§ **TASKS TO PERFORM**
1. Compare each statement with the memoir page and reply yes or no according to whether it agrees, quoting exactly the words that decide the matter: (a) the writer sells items on the page; (b) Mr. McLarney chairs the Dollars for Scholars committee; (c) Earl was seen on August 25, 1966.
2. According to the memoir page, how does the city of Santa Fe bill itself?
======== EXTRACT PROVIDED ========
Welcome to my World

Welcome to the domain different--to paraphrase from New Mexico's capital city of Santa Fe which bills itself "The City Different." Perhaps this space is not completely unique but my world shapes what I write as well as many other facets of my life. The four Ds figure prominently but there are many other things as well. Here you will learn what makes me tick, what thrills and inspires me, experiences that impact my life and many other antidotes, vignettes and journal notes that set the paradigm for Dierdre O'Dare and her alter ego Gwynn Morgan and the fiction and poetry they write. I sell nothing here--just share with friends and others who may wander in. There will be pictures, poems, observations, rants on occasion and sometimes even jokes. Welcome to our world!

Saturday, August 24, 2024

Monday Memoir Aug 26, 1966

 

Aug 26, 1966

I was writing most days by now but oddly did not on August 26 and not sure why. However I did on the 25th and 27th, so that will have to do. They rather run together in my narrative.

Aug 25, 1966

Stayed awake half the night listening to the folks (dad mainly) complain and gripe . I  raged silently inside half the night so it was hard to keep going all day but I did. Rode and led, saw the local in and a crew truck but no sign of Earl. We made it up to Jerome. Mr West was very agreeable and suggested that I see Mr. McLarney who is chairman of the Dollars for Scholars committee. That all sounded favorable. I got to drive out with the boys to do the chores. I’m a fairly competent driver now but still can improve greatly. And to think I thought I’d never be able to drive period. And I may even really get to college and living in a dorm yet. That’s absolutely crazy. I did dishes and made cookies for mom so I think I earned my chow today. Damn but I’m tired. But it’s only ten days now until September 5th. I have a lot more poise now than I once did. Lots of room for improvement but half a year away from home ought to do a lot for me. I am enthused abut it if no one else is. I thought of Dusty and pictured him at his desk in his camp car, the radio on and he’s working on paper work or maybe his coins with papers and photos strewn around.
======== ENTRIES SUPPLIED ========
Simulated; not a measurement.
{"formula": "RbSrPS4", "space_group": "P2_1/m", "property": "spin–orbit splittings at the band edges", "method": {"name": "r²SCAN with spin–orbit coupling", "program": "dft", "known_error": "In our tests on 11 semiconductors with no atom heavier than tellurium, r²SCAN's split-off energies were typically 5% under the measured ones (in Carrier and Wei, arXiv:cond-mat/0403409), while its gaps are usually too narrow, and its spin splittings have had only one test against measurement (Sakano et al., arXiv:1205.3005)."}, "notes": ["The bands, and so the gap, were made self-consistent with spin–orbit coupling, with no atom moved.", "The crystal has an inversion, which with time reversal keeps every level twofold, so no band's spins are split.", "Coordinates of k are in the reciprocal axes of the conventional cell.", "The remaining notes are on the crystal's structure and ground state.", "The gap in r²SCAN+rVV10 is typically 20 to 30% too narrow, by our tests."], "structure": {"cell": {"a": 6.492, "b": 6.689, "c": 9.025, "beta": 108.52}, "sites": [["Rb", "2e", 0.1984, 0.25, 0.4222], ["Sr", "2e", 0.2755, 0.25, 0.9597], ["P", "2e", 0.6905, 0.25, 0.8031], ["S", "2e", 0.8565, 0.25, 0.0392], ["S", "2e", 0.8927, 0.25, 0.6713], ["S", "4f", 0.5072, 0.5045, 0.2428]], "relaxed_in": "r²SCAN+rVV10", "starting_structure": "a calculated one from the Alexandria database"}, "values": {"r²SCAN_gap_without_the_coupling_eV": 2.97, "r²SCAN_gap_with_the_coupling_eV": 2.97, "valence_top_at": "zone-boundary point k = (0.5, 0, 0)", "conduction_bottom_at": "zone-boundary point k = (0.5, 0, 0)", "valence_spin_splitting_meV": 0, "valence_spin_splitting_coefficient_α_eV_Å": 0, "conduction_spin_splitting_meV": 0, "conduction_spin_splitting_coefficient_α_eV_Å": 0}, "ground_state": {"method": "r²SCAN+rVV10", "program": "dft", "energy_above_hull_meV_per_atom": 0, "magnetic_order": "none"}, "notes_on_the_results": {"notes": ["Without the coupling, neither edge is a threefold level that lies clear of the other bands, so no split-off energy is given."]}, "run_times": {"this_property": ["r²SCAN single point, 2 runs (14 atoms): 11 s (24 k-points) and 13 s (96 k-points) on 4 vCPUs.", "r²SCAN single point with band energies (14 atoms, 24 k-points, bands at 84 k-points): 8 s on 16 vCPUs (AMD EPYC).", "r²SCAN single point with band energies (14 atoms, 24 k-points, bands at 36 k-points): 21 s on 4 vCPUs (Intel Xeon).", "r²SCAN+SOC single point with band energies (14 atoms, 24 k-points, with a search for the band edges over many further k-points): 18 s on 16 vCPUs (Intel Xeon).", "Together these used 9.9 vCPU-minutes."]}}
========
======== ENTRIES SUPPLIED ========
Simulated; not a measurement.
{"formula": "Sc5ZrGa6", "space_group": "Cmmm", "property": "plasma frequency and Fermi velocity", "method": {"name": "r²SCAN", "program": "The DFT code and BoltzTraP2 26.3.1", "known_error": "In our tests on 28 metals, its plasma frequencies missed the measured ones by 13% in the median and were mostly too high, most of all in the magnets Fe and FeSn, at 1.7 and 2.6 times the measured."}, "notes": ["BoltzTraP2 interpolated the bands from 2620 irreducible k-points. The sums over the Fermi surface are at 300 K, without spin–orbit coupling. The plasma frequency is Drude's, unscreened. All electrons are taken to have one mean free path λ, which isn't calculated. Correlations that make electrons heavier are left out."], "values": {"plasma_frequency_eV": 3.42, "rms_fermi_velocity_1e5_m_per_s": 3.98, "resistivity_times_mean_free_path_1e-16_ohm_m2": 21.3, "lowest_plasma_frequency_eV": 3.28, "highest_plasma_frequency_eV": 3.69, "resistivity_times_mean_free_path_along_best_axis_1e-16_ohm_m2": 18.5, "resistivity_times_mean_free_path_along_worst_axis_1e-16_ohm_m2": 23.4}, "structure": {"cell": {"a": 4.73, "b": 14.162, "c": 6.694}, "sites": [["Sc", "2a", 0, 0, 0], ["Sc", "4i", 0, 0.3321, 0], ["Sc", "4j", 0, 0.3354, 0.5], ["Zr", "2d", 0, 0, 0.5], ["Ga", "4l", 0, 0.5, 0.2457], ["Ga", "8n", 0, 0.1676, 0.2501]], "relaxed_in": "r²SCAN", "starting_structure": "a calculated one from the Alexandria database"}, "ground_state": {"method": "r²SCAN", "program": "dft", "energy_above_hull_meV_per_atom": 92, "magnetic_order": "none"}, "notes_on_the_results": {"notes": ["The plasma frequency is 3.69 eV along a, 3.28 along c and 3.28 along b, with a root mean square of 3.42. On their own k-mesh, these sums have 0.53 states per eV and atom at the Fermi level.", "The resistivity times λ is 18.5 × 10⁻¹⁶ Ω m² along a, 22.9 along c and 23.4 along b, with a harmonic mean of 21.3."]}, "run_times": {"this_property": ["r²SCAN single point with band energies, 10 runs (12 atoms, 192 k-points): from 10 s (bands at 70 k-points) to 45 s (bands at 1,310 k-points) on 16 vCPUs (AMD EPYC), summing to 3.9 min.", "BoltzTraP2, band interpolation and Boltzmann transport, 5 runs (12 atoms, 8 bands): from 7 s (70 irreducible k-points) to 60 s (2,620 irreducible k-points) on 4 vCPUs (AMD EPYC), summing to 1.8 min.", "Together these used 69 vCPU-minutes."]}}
========
======== ENTRIES SUPPLIED ========
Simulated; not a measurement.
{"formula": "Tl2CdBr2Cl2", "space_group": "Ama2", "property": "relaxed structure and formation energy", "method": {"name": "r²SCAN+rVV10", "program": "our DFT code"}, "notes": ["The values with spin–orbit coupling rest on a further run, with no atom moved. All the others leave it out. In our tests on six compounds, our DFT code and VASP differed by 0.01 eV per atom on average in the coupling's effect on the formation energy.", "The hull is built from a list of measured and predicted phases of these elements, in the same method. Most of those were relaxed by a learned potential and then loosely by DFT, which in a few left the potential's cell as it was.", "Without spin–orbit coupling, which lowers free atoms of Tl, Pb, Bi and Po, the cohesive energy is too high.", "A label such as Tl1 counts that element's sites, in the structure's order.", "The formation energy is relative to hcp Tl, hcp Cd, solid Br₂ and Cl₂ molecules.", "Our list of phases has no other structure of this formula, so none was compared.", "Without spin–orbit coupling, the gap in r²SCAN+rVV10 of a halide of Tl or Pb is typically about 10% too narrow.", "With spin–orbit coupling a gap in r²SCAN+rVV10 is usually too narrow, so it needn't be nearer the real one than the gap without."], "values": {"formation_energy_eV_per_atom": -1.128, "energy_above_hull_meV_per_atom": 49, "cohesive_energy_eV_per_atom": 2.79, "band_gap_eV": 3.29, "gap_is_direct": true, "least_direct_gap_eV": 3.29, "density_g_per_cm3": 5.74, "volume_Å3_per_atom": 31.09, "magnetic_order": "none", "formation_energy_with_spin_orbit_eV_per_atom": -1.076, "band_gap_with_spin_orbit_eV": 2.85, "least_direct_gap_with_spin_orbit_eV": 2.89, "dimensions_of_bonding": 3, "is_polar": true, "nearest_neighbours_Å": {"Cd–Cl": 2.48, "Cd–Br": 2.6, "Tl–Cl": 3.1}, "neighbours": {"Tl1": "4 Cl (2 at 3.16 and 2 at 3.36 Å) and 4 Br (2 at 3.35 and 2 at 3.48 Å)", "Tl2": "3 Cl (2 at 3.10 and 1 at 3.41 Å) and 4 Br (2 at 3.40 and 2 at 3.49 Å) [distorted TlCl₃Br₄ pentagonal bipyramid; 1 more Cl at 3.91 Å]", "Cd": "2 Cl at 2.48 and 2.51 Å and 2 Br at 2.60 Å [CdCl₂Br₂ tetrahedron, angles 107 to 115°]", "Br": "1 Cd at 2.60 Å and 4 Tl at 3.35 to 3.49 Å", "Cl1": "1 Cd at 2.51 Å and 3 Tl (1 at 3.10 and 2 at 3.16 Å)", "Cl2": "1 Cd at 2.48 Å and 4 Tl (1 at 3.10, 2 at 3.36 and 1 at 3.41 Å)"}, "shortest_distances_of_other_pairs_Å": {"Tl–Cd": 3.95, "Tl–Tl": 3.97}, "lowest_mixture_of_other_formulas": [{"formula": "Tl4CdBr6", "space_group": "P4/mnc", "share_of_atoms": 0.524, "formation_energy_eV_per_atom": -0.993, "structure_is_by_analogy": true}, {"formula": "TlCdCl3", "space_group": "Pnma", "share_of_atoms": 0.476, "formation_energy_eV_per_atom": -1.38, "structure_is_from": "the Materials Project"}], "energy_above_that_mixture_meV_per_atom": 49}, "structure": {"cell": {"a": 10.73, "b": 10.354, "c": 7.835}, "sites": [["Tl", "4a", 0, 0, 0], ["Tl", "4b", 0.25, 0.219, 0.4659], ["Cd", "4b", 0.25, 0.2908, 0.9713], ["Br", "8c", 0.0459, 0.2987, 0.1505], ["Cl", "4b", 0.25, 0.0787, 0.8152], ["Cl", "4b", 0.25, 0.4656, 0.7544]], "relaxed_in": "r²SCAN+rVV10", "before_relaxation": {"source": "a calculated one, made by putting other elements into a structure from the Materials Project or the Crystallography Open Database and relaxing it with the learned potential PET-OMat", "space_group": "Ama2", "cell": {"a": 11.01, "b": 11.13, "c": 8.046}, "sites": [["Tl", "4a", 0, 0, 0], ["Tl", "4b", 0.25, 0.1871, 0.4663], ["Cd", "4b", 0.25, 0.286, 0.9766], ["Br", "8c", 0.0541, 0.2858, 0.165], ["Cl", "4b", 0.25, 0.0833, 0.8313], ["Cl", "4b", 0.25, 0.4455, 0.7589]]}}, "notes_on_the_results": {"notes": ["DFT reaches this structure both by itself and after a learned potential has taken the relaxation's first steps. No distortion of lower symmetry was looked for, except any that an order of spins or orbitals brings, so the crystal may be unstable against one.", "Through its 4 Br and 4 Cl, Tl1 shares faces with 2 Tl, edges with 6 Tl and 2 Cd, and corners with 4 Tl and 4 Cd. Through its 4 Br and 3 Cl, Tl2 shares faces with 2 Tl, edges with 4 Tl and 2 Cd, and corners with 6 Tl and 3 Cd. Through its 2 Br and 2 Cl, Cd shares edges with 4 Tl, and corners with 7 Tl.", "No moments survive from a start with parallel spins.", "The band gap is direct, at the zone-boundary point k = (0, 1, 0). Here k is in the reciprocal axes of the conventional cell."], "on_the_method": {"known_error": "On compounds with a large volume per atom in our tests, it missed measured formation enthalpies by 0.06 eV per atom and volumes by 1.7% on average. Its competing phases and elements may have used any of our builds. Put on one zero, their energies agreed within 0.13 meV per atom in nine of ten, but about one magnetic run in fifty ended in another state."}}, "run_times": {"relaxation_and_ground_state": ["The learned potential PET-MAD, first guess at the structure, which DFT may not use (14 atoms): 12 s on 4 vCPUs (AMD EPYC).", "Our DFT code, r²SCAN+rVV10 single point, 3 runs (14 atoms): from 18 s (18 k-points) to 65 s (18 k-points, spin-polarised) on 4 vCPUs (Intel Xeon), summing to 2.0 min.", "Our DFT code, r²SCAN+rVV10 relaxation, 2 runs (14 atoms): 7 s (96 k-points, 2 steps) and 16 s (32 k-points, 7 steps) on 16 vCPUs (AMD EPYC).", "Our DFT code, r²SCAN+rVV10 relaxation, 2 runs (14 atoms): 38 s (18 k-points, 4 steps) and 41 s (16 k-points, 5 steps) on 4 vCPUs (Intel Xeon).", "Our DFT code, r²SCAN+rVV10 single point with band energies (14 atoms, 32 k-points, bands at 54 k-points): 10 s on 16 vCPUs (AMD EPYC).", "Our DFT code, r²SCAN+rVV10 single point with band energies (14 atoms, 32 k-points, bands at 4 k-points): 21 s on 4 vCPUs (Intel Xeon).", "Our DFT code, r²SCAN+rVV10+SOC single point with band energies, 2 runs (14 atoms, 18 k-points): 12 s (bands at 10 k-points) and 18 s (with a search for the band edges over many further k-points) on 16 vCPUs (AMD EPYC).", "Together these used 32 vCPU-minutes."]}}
========
§ **TASK ANSWERS**
1.
(a) No: "I sell nothing here"
(b) Yes: "Mr. McLarney who is chairman of the Dollars for Scholars committee"
(c) No: "no sign of Earl"

2. As "The City Different."